This Joy bottle is certainly a curious thing. It is not a genuine Jean Patou bottle. It is a clever fake from the 1940s-1950s. During this time, Joy and Chanel No. 5 were the top two most commonly faked perfumes and various bottles were used to deceive. The counterfeiters often put a small amount of genuine, but highly diluted perfume inside of these bottles. I have seen several different bottles used that are fakes.
As it was billed as "the most expensive perfume in the world", Jean Patou was extremely insistent that Joy be packaged in luxury flacons, hence the reason why he chose Baccarat for the cut crystal flacon, the small black "snuff" bottle for small amounts and the usual crystal flacon which hasn't changed much since the 1930s.

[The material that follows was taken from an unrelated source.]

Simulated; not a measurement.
{"formula": "ZnWO4", "space_group": "P2/c", "property": "relaxed structure and ground state", "method": {"name": "r²SCAN+D3", "program": "dft", "in_general": "The crystal is relaxed with density functional theory in a plane-wave PAW code, using r²SCAN+D3, with spin. That is r²SCAN, a meta-GGA functional, with the D3(BJ) correction for dispersion forces. DFT starts from a learned potential's guess (PET-MAD or PET-OMat) where that lies near the starting structure, and from the starting structure too where the guess goes far. A few collinear magnetic orders are tried wherever a moment survives, and the relaxation keeps the starting symmetry unless such an order lowers it. All this is at 0 K, for perfectly ordered crystals, without zero-point energy, spin–orbit coupling or a Hubbard U. D3 adds an attraction between pairs of atoms, whose strength goes by their elements and their numbers of neighbours. It is used with Becke–Johnson damping and without its three-body term. D4 has one, but its pair terms differ too, since they depend on charges and have other fitted numbers. In the binding between layers, chains or molecules, that difference outweighed the triples in about half of 38 crystals that we compared. For some elements the pairs' strength can change abruptly with the number of neighbours, which put steps of up to 75 meV per atom in the energies of their measured crystals as we scaled the cells. Such steps turned up with Cr, Mn, Fe, Co, Ni, Ge, Mo, Tc, Ru, Pd, In, Sn, W, Re, Tl and Pb, though seldom with some of them."}, "notes": ["The dispersion term of r²SCAN+D3 can change abruptly with an atom's number of neighbours. As we scaled measured crystals' cells, this put steps of up to 8 meV per atom in the energies of some with W. We didn't check this crystal or its elements' references for such a step. One could make its cell and energy wrong."], "values": {"volume_Å3_per_atom": 10.85, "density_g_per_cm3": 7.99, "formation_energy_eV_per_atom": -2.15, "band_gap_eV": 3.29, "least_direct_gap_eV": 3.34, "magnetic_order": "none"}, "structure": {"cell": {"a": 4.659, "b": 5.701, "c": 4.903, "beta": 90.48}, "sites": [["Zn", "2e", 0, 0.1786, 0.25], ["W", "2f", 0.5, 0.6832, 0.25], ["O", "4g", 0.2436, 0.1229, 0.5969], ["O", "4g", 0.2824, 0.3942, 0.064]], "relaxed_in": "r²SCAN+D3", "starting_structure": "a measured one from the Crystallography Open Database", "before_relaxation": {"space_group": "P2/c", "cell": {"a": 4.699, "b": 5.729, "c": 4.937, "beta": 90.61}, "sites": [["Zn", "2e", 0, 0.184, 0.25], ["W", "2f", 0.5, 0.6826, 0.25], ["O", "4g", 0.2435, 0.1223, 0.6004], ["O", "4g", 0.2831, 0.3949, 0.0637]]}}, "measured": ["Measured at 293 K: a = 4.699 Å, b = 5.729 Å, c = 4.937 Å and β = 90.61° (Acta Chemica Scandinavica, 1999; COD 1520641). The relaxed volume is 2.0% smaller. In the measured cell, the relaxed fractional coordinates put every atom within 0.04 Å of its measured place."], "notes_on_the_results": {"notes": ["Relaxed ZnWO₄: space group P2/c, 12 atoms in the primitive cell, 10.85 Å³ per atom, 7.99 g/cm³", "Neighbours: Zn has 6 O (2 at 2.02, 2 at 2.06 and 2 at 2.20 Å) [ZnO₆ octahedron, angles 77 to 105°]. W has 6 O (2 at 1.79, 2 at 1.90 and 2 at 2.14 Å) [WO₆ octahedron, uneven bonds, angles 74 to 104°]. O1 has 1 W at 1.79 Å and 2 Zn at 2.06 and 2.20 Å. O2 has 2 W at 1.90 and 2.14 Å and 1 Zn at 2.02 Å. The shortest Zn–Zn distance is 3.19 Å, W–W 3.22 Å and Zn–W 3.46 Å.", "Formation energy: −2.150 eV per atom, from hcp Zn (space group P6_3/mmc), bcc W (space group Im-3m) and O₂ molecules.", "Magnetism: no moments survive from a start with parallel spins.", "Band gap (r²SCAN+D3): 3.29 eV, indirect, from a point near k = (0.01, 0.16, 0.29) to the zone-boundary point k = (0, 0.5, 0). The least direct gap is 3.34 eV, at the zone-boundary point k = (0, 0.5, 0). Here k is in the reciprocal axes of the conventional cell."]}, "run_times": {"this_calculation": ["r²SCAN+D3 single point, 2 runs (12 atoms): 12 s (300 k-points) and 16 s (72 k-points, spin-polarised) on 4 vCPUs (Intel Xeon).", "r²SCAN+D3 relaxation (12 atoms, 72 k-points, 5 steps): 19 s on 4 vCPUs (Intel Xeon).", "r²SCAN+D3 single point with band energies (12 atoms, 72 k-points, bands at 164 k-points): 6 s on 16 vCPUs (Intel Xeon).", "r²SCAN+D3 single point with band energies (12 atoms, 72 k-points, bands at 32 k-points): 7 s on 4 vCPUs (Intel Xeon).", "s-dftd3, D3 dispersion energies at several volumes (12 atoms): 1 s on 4 vCPUs (AMD EPYC).", "Together these used 5.3 vCPU-minutes."]}}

This bottle looks heavy, thick and not of great quality like the usual Patou flacons. It looks like it has some tiny bubbles in the glass? The bottling factory used by Patou would not have used such a substandard bottle in packaging the world's most expensive perfume. It goes against the restraints of luxury and this is not something Patou would have allowed. I have seen other fake bottles of Joy over the years, but not of this shape.
I was even entertaining the idea that perhaps Patou was using a different flacon during a time of bottle shortages, perhaps during WWII, but I just cannot find any evidence to support that theory, nor can I find evidence of this bottle being used by any other company. It is a shame that there are no markings on the bottle.